Does Continued Pretraining on a Learner Corpus Improve Automated Essay Scoring on English Proficiency Tests? Evidence from EFCAMDAT
Pith reviewed 2026-06-29 21:58 UTC · model grok-4.3
The pith
Targeted continued pretraining on CEFR-aligned learner writing improves in-domain automated essay scoring but does not reliably boost cross-dataset transfer.
A machine-rendered reading of the paper's core claim, the machinery that carries it, and where it could break.
Core claim
Domain-adaptive continued pretraining on the full EFCAMDAT learner corpus produces mixed effects on transformer-based automated essay scoring for FCE and IELTS. When pretraining data are instead restricted to CEFR-aligned subsets that match the target test's proficiency band, downstream scoring improves more consistently on in-domain tasks, with the clearest gains for FCE using B1-B2 data. These targeted gains, however, do not reliably enhance few-shot cross-dataset transfer between FCE and IELTS.
What carries the argument
Proficiency-based ablation that selects CEFR-aligned subsets of EFCAMDAT for continued pretraining, compared against full-corpus DAPT on three transformer encoders.
If this is right
- AES systems for a specific proficiency test can be improved by continued pretraining on learner data drawn from the same CEFR band.

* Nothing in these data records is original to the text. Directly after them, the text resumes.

Calculated properties

wurtzite Si₀.₅Ge₀.₅ in No. 186, -0.8% isotropic strain within the (0001) plane / GFN1-xTB (tight binding) / E(ε) − E(0): 1.568 meV per atom / mean in-plane stress σ_∥ (positive = tensile): -1.370 GPa
LaSi in Cmcm / PET-OMat-S (machine-learned potential) (remark: without LO-TO splitting) / top zone-centre optical mode: 288 cm⁻¹
Pb₃SiO in No. 221, using the Ba₃SiO cell parameters / GGA-PBEsol (remark: doubtful) / density of electronic states g(E) within roughly 0.2 eV on either side of the Fermi level: 0.321 states/eV per atom
Na4PNBr2 in P3m1, on the lattice of Na4PNCl2 / GGA-PBE / density of electronic states g(E) within roughly 0.2 eV on either side of the Fermi level: 0.182 states/eV per atom
cinnabar HgTe, +2% isotropic strain within the (0001) plane / PET-OMat-S+D3(BJ) (machine-learned potential) / average volume per atom: 31.0 Å³/atom; vs measured: unstrained HgTe (F-43m): volume = 34.01 Å³/atom (diffraction)
ordered W₀.₅Mo₀.₅Te₂ in No. 187, -0.8% strain applied along the [11̄00] axis / rVV10 / average volume per atom: 26.5 Å³/atom
Hg₂Cd₂S₃Se in No. 160 / MACE-MPA-0 (machine-learned potential) / average volume per atom: 27.7 Å³/atom
YScGaN3 in P3m1 / r2SCAN meta-GGA / calculated lowest direct bandgap: 1.656 eV
hexagonal K₃Sb / DFT-LDA / Hill shear modulus: 8.59 GPa / Hill Young's modulus E_H: 22.02 GPa / elastic stiffness coefficient c11: 32.89 GPa / elastic stiffness coefficient c12: 14.71 GPa / elastic stiffness coefficient c13: 5.33 GPa
Co₂Cs₆O₅ in No. 136 / PBE+U / highest spin moment of any atom: 2.520 μB
Bi₄Mn₂CaSr in No. 99, +2.4% strain applied along the [100] axis / GGA-PBEsol (remark: not the ground state) / spin polarization around the Fermi energy: -23.33 % / highest spin moment of any atom: 3.653 μB / E(ε) − E(0): 2.686 meV per atom / uniaxial stress (tension positive): 1.385 GPa
HfSiO₄ in No. 164 / HSE06@PBE / calculated lowest direct bandgap: 5.441 eV
wurtzite-derived beta-GaCuO₂ / r2SCAN+D3(BJ) (remark: doubtful: it includes the strain energy of another functional's geometry) / formation energy: -1.36 eV/atom
B₆P in No. 166, at 6 GPa / DFT-LDA / average volume per atom: 8.2 Å³/atom
Co2PtNi in Pmmm / SevenNet-0 (machine-learned potential) / min. optical phonon freq. at Γ (imag. as negative): 98.68 cm⁻¹
Ni₆FeMn in No. 123 / SCAN / net magnetic moment μ: 1.38 Bohr magnetons per atom
SnW₃S₇Se in No. 156 / PBE+D3(BJ) (remark: doubtful: the gap is so narrow that the bands may be crossed or inverted) / calculated E_g: 0.13 eV
Ti₃ZrSi₂Ge₂ in No. 25 / GGA-PBE / a-axis lattice constant: 3.748 Å / unit-cell parameter b: 7.527 Å / c lattice constant: 4.663 Å / crystal density: 5.506 g/cm^3 / mean nearest-neighbour (NN) spacing: 2.645 Å / shortest Zr–neighbor distance in the first coordination shell: 2.740 Å
Ni₆PtPd in No. 25, alternating spin-up and spin-down (100) planes / GGA-PBEsol / net magnetic moment μ: 0.01 Bohr magnetons per atom
rock-salt CrTe / HSEsol / calculated E_g: 0.00 eV; vs measured: CrTe (B8_1 (NiAs type), P63/mmc): band gap = 0 eV (metallic, no gap)
TiTaN₂ in No. 187 / r2SCAN meta-GGA / density of electronic states g(E) within roughly 0.4 eV on either side of the Fermi level: 0.254 states/eV per atom / spin polarization around the Fermi energy: -42.86 % / highest spin moment of any atom: 0.704 μB
ordered Mg₀.₇₅Cd₀.₂₅O in No. 10 / SevenNet-0 (machine-learned potential) (remark: without LO-TO splitting) / top zone-centre optical mode: 580 cm⁻¹
IrAs in No. 194 / MACE-MPA-0 (machine-learned potential) / average volume per atom: 16.7 Å³/atom
MgSiAs₂ in No. 156 / PET-OMAD-S (machine-learned potential) (remark: without LO-TO splitting) / top zone-centre optical mode: 428 cm⁻¹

- Full-corpus learner pretraining is unlikely to be the default recipe for every downstream scoring task.
- Cross-dataset transfer between different English exams will require additional techniques beyond simple continued pretraining on any single learner corpus.
- Alignment checks on proficiency, genre, and purpose should precede any decision to apply DAPT to an AES model.
Where Pith is reading between the lines
- If alignment is the decisive factor, then constructing small, purpose-matched learner subsets may be more efficient than scaling up general learner corpora.
- The finding suggests that future AES work could treat continued pretraining as a data-selection problem rather than a scale problem.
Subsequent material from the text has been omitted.